Yes, Pauli did not work in that way for very long, but Pauli kept always very closely in touch with Bohr’s work. Bohr had always the greatest regard for Pauli’s advice and encouragement and so on. So in that way he played a very important part. He was very beneficial because he was very critical. Also, I must say that Pauli is the only one, I think, who clearly understood Bohr’s thinking fully and also his intentions, you see. He understood not only the statements, but also the intentions, that is the general aims and ideas. He was most in harmony with Bohr’s thinking.

Margrethe Bohr:

But I suppose Kramers understood it also.

Rosenfeld:

Also Kramers, yes, so long as he was here, but in the later years he was not so close.

Margrethe Bohr:

No, when he went away then he wasn’t so strong. There were so many nice people; I don’t remember any who were not nice really. Who else was there in that regard? He was very fond of Landau, also.

Rosenfeld:

Yes, but Landau was more a stimulus to contradiction. . . . But surely there was Klein . . . And of those, scientifically, would say also Heisenberg.

Margrethe Bohr:

Yes, yes; surely, absolutely. And Franck was also a close friend. I’m thinking of who there was from America. First of all the Lauritsens, but he was also very fond of Bacher. There was Oppenheimer, of course, but he got to know him later.

Kuhn:

Wheeler?

Margrethe Bohr:

Yes, Wheeler; certainly yes. Pegram he was very fond of also. He only saw him occasionally, but he esteemed him highly as a very fine man. Veblen also was a good friend of my husband.

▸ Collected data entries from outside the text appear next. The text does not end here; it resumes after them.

Computed properties of Ba2SrPbTeS3 (Pm)

Ba2SrPbTeS3 was modelled from Ba2SrPbSe4 (P2/m) by replacing Se by Te, then replacing 75% of the Te by S in an ordered pattern.

The DFT code relaxed the cell in r2SCAN, with the DFT code's soft PAW datasets, plane waves to 500 eV, Gaussian smearing of 0.02 eV. That geometry also served for the hybrid HSE06. A copy was also relaxed with PBEsol.

Computing times, on virtual CPUs of a shared AMD EPYC server
Method | k-points | One run
r2SCAN | 3×5×3 | 45 s on 1 CPU
PBEsol | 3×5×3 | 32 s on 1 CPU
HSE06 | 2×3×2 | 51 s on 1 CPU
One run is the wall time to compute the 8-atom cell from scratch, at fixed geometry with those k-points, plus any analysis of its bands, orbitals and charges, which differs between methods.

Spin-orbit coupling is left out of the properties listed below, though the crystal holds Pb and Te. The formation energy's elemental references include the S8 molecule.

Method | Band gap (eV) | Formation energy (eV/atom) | Volume per atom (Å³) | Mean static permittivity
r2SCAN | 2.46 | −1.899 | 32.70 | 17.5
HSE06 | 2.85 | n/a | n/a | n/a
PBEsol | 1.94 | −1.650 | 31.26 | 19.1

In r2SCAN the gap is indirect; the valence edge is mainly Te p and S p; the conduction edge is mainly Ba d and Sr d.

At 0 K, r2SCAN finds no imaginary vibration at the zone centre. Its r2SCAN energy of mixing from Ba2SrPbTe4 and Ba2SrPbS4 in the P2/m structure is +27 meV/atom.

The crystal is monoclinic (Pm). Its primitive cell in JSON:
{"lattice_angstrom": [[7.7763, 0.0, -0.0589], [0.0, 4.5139, 0.0], [-2.6589, 0.0, 7.4724]], "species": ["S", "S", "S", "Te", "Sr", "Ba", "Ba", "Pb"], "fractional": [[0.2542, 0.0, 0.7728], [0.7368, 0.0, 0.252], [0.2551, 0.5, 0.2423], [0.7228, 0.5, 0.7333], [0.4875, 0.5, 0.0106], [0.0112, 0.0, 0.0156], [0.0279, 0.5, 0.5068], [0.5045, 0.0, 0.4665]]}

Crystal record: Co5Pt3Ni6 (P3m1)

The starting structure is that of Ni (P6_3/mmc), with 5/14 of the Ni replaced by Co and 3/14 of the Ni replaced by Pt in one ordered arrangement.

How was it computed?
Our DFT code relaxed the cell in r2SCAN, with our DFT code's soft PAW datasets, plane waves to 500 eV, Gaussian smearing of 0.1 eV. A copy was also relaxed with PBEsol (our DFT code).

Computing times, on virtual CPUs of a shared AMD EPYC server
Method | k-points | One run
r2SCAN (our DFT code) | 15×15×1 | 2.5 min on 4 CPUs
r2SCAN (VASP) | 15×15×1 | not given
PBEsol (our DFT code) | 15×15×1 | 2.1 min on 1 CPU
r2SCAN+rVV10 (our DFT code) | 15×15×1 | 1.7 min on 2 CPUs
HSE06 (our DFT code) | 14×14×1 | 2.1 min on 16 CPUs
PBEsol+DMFT (w2dynamics) | 14×14×1 | not given
One run is the wall time to compute the 14-atom cell from scratch, at fixed geometry with those k-points, plus any analysis of its bands, orbitals and charges, which differs between methods. DMFT's k-points and times are for primitive cells, which can have fewer atoms, and one run covers its bands and all the iterations of its loop.

r2SCAN tends to overstate a metal's moments. The density of states is a broadened average over interpolated bands, and can be 20% or more from the value at the Fermi level itself. The spins were started parallel, and another order may lie lower. A review of the runs doubts the density of states and formation energy from HSE06 (our DFT code), as the run may have ended in a false, metastable or unconverged electronic or spin state.

Where are the atoms?
The crystal is trigonal (P3m1). Its primitive cell in POSCAR format:
Co5Pt3Ni6
1.0
2.5923 0 0
-1.2962 2.245 0
0 0 28.7922
Co Ni Pt
5 6 3
Direct
0.3333 0.6667 0.334
0.3333 0.6667 0.4687
0.3333 0.6667 0.6053
0.6667 0.3333 0.6713
0.6667 0.3333 0.8078
0.6667 0.3333 0.1147
0.3333 0.6667 0.1806
0.6667 0.3333 0.4013
0.6667 0.3333 0.5365
0.3333 0.6667 0.74
0.6667 0.3333 0.9604
0.3333 0.6667 0.0373
0.6667 0.3333 0.2584
0.3333 0.6667 0.8839

What is known of its stability?
At 0 K, PBEsol finds no imaginary vibration at the zone centre. In r2SCAN it is unstable against its elements.

What does the calculation predict?
Formation energy (eV/atom): r2SCAN gives 0.041, PBEsol gives 0.061
Bulk modulus (GPa): PBEsol gives 241
Density of states within 0.4 eV of E_F (states/eV per atom): r2SCAN gives 1.00, PBEsol gives 1.24
Shear modulus (GPa): PBEsol gives 101

The hybrid HSE06 in our DFT code disagrees on the density of states within 0.4 eV of E_F, giving 0.44 states/eV per atom. The force field EAM disagrees on the shear modulus, giving 59 GPa.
Crystal record: LiRuO3 (R-3c)

The starting structure is a calculated one from the Open Quantum Materials Database.

Method
The geometry is from r2SCAN (our DFT code, 500 eV cutoff) under symmetry constraints. Single-point runs followed with the hybrid HSE06 (our DFT code). Values from PBEsol (our DFT code) and the machine-learned potential MACE-MPA-0 follow a separate relaxation.

Computing times, on virtual CPUs of a shared AMD EPYC server
Method | k-points | One run
r2SCAN (our DFT code) | 7×7×7 | 29 s on 1 CPU
r2SCAN (VASP) | 7×7×7 | not given
PBEsol (our DFT code) | 7×7×7 | 21 s on 1 CPU
r2SCAN (our DFT code, second run) | 7×7×7 | 14 s on 1 CPU
HSE06 (our DFT code) | 7×7×7 | 41 s on 4 CPUs
MACE-MPA-0 | n/a | under 1 s on 1 CPU
PBEsol+DMFT (w2dynamics) | 8×8×8 | not given
One run is the wall time to compute the 10-atom cell from scratch, at fixed geometry with those k-points, plus any analysis of its bands, orbitals and charges, which differs between methods. DMFT's k-points and times are for primitive cells, which can have fewer atoms, and one run covers its bands and all the iterations of its loop.

HSE06 tends to make a metal's bands too wide and its moments too large, so a GGA is often nearer to measurement. The density of states is a broadened average over interpolated bands, and can be 20% or more from the value at the Fermi level itself.

Properties
Property | r2SCAN | HSE06 | PBEsol | MACE-MPA-0
Formation energy (eV/atom) | −1.399 | n/a | −1.353 | −1.406
Volume per atom (Å³) | 9.60 | n/a | 9.54 | 10.05
Bulk modulus (GPa) | n/a | n/a | 180 | 157
Density of states at E_F (states/eV per atom) | 0.55 | 0.29 | 0.57 | n/a
Shear modulus (GPa) | n/a | n/a | 88 | 68
Debye temperature from elasticity (K) | n/a | n/a | 629 | 559
Highest phonon at Γ (cm⁻¹) | n/a | n/a | 695 | 670

It has no band gap in r2SCAN, and the states at the Fermi level are mainly Ru d and O p. It has none in HSE06 either. Dynamical mean-field theory (PBEsol+DMFT in w2dynamics; U = 4.8 eV and J = 0.62 eV on Ru d; a static U of 8 eV on O p) describes the paramagnet at 600 K. Such results depend on U and J, and some true Mott insulators stay metals. The paramagnet is a metal whose quasiparticles are damped, so its mass enhancement is rough. It has a mass enhancement of 1.8 and unscreened d moments of up to 0.8 μB.

Stability
At 0 K, PBEsol finds it unstable, with imaginary vibration at the zone centre (down to 160i cm⁻¹).

Structure
data_LiRuO3
_symmetry_space_group_name_H-M 'R-3c'
_symmetry_Int_Tables_number 167
_cell_length_a 5.066
_cell_length_b 5.066
_cell_length_c 12.956
_cell_angle_alpha 90
_cell_angle_beta 90
_cell_angle_gamma 120
loop_
_atom_site_label
_atom_site_fract_x
_atom_site_fract_y
_atom_site_fract_z
Li1 0 0 0.25
O1 0 0.3723 0.25
Ru1 0 0 0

Crystal record: As2P5I3 (Cm)

This crystal was derived from As2P5Cl3 (Cm; itself made from As2Se3 by substitution) by replacing Cl by I.

VASP relaxed the cell in PBE+D3(BJ), with PBE PAW potentials (P, As, I), a 370 eV cutoff, Gaussian smearing of 0.1 eV.

Computing times, on virtual CPUs of a shared server
Method | k-points | One run
PBE+D3(BJ) (VASP) | 10×10×4 | 4.9 min on 2 CPUs
r2SCAN+rVV10 (VASP) | 10×10×4 | 4.8 min on 12 CPUs
One run is the wall time to compute the 10-atom cell from scratch, at fixed geometry with those k-points, plus any analysis of its bands, orbitals and charges, which differs between methods.

A machine-learned potential finds that this structure, once disturbed, distorts and gains at least 56 meV per atom. The density of states is a broadened average over interpolated bands, and can be 20% or more from the value at the Fermi level itself. The formation energy's elemental references include the I2 molecule and orthorhombic P.

data_As2P5I3
_symmetry_space_group_name_H-M 'Cm'
_symmetry_Int_Tables_number 8
_cell_length_a 14.8
_cell_length_b 3.418
_cell_length_c 11.005
_cell_angle_alpha 90
_cell_angle_beta 111.11
_cell_angle_gamma 90
loop_
_atom_site_label
_atom_site_fract_x
_atom_site_fract_y
_atom_site_fract_z
P1 0.3123 0 0.594
P2 0.5875 0 0.5516
P3 0.8953 0 0.7175
P4 0.1771 0 0.647
P5 0.3817 0 0.0117
I1 0.1064 0 0.2603
I2 0.865 0 0.31
I3 0.6135 0 0.9332
As1 0.8057 0 0.8628
As2 0.2556 0 0.1119

Method | Formation energy (eV/atom) | Volume per atom (Å³) | Density of states at E_F (states/eV per atom)
PBE+D3(BJ) | 0.012 | 25.97 | 0.27

It has no band gap in PBE+D3(BJ), and the states at the Fermi level are mainly I p and P p. With 14×14×5 k-points in place of 10×10×4, PBE+D3(BJ) gives a density of states at E_F of 0.24 states/eV per atom.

Computed properties of CaAsPN4 (Cc)

This crystal was derived from CaP2N4 (Cc; itself a constructed crystal) by replacing 50% of the P by As in an ordered pattern.

Method
We optimised the atoms and lattice with plane-wave r2SCAN in our DFT code, keeping the symmetry. We then ran the hybrid HSE06 (our DFT code) on the result. For comparison we relaxed it with PBEsol (our DFT code).

Computing times, on virtual CPUs of a shared AMD EPYC server
Method | k-points | One run
r2SCAN (our DFT code) | 5×5×6 | 2.2 min on 1 CPU
PBEsol (our DFT code) | 5×5×6 | 66 s on 1 CPU
r2SCAN+D4 (our DFT code) | 5×5×6 | 74 s on 1 CPU
HSE06 (our DFT code) | 3×3×4 | 84 s on 1 CPU
DD-RSH-CAM (our DFT code) | 3×3×4 | 1.8 min on 1 CPU
One run is the wall time to compute the 14-atom cell from scratch, at fixed geometry with those k-points, plus any analysis of its bands, orbitals and charges, which differs between methods. One run of DD-RSH-CAM (our DFT code) leaves out the run for its permittivity.

The formation energy's elemental references include orthorhombic P.

Structure
data_CaAsPN4
_symmetry_space_group_name_H-M 'Cc'
_symmetry_Int_Tables_number 9
_cell_length_a 7.139
_cell_length_b 11.899
_cell_length_c 5.368
_cell_angle_alpha 90
_cell_angle_beta 129.14
_cell_angle_gamma 90
loop_
_atom_site_label
_atom_site_fract_x
_atom_site_fract_y
_atom_site_fract_z
N1 0.003 0.2152 0.4218
N2 0.3194 0.0035 0.4743
N3 0.2279 0.5533 0.0819
N4 0.0849 0.6559 0.4368
P1 0.4861 0.0228 0.3649
As1 0.1938 0.6836 0.2156
Ca1 0.4944 0.3792 0.4955

Properties
Property | Method and value
Band gap (eV) | r2SCAN gives 3.54, HSE06 gives 4.49, PBEsol gives 2.99
Formation energy (eV/atom) | r2SCAN gives −0.539, PBEsol gives −0.497
Volume per atom (Å³) | r2SCAN gives 12.63, PBEsol gives 12.56
Mean static permittivity | r2SCAN gives 12.0, PBEsol gives 12.7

And, of course, later in the years, there was Rabi.

Rosenfeld:

Yes, Rabi, also, yes.

Margrethe Bohr:

He had many good friends in America whom he was happy to see when he came over. And he had many in England. Of course, there was Darwin, and he was very fond of Chadwick. That, of course got especially close during the war.

Kuhn:

What about Dirac?

Margrethe Bohr:

And Dirac, yes, I had completely forgotten him; oh, yes, surely.

Kuhn:

Dirac’s cast of mind was, of course, very different from Professor Bohr’s. Did Professor Bohr ever express feelings about the rather different way in which Dirac approached physics?

Margrethe Bohr:

Well, he often did that, but, I mean, he was —

Rosenfeld:

Yes, he was rather amused, of course, to see Dirac’s unexpected reactions, not only in physics, but also in other respects.

Margrethe Bohr:

He was very fond of Dirac, yes. But, of course, in that time the relation was more like that between father and son; there was this difference in age. Dirac also felt towards my husband as toward a father. Niels was very amused when many years later Dirac said that what he loved most was his first stay in Denmark, and then Dirac continued, “but perhaps one always likes the first place best.” Niels was so amused. Nevertheless, Dirac loved my husband truly; I don’t think he ever came to anyone he loved more than my husband. . .

Kuhn:

I think this is the place where we should stop for today.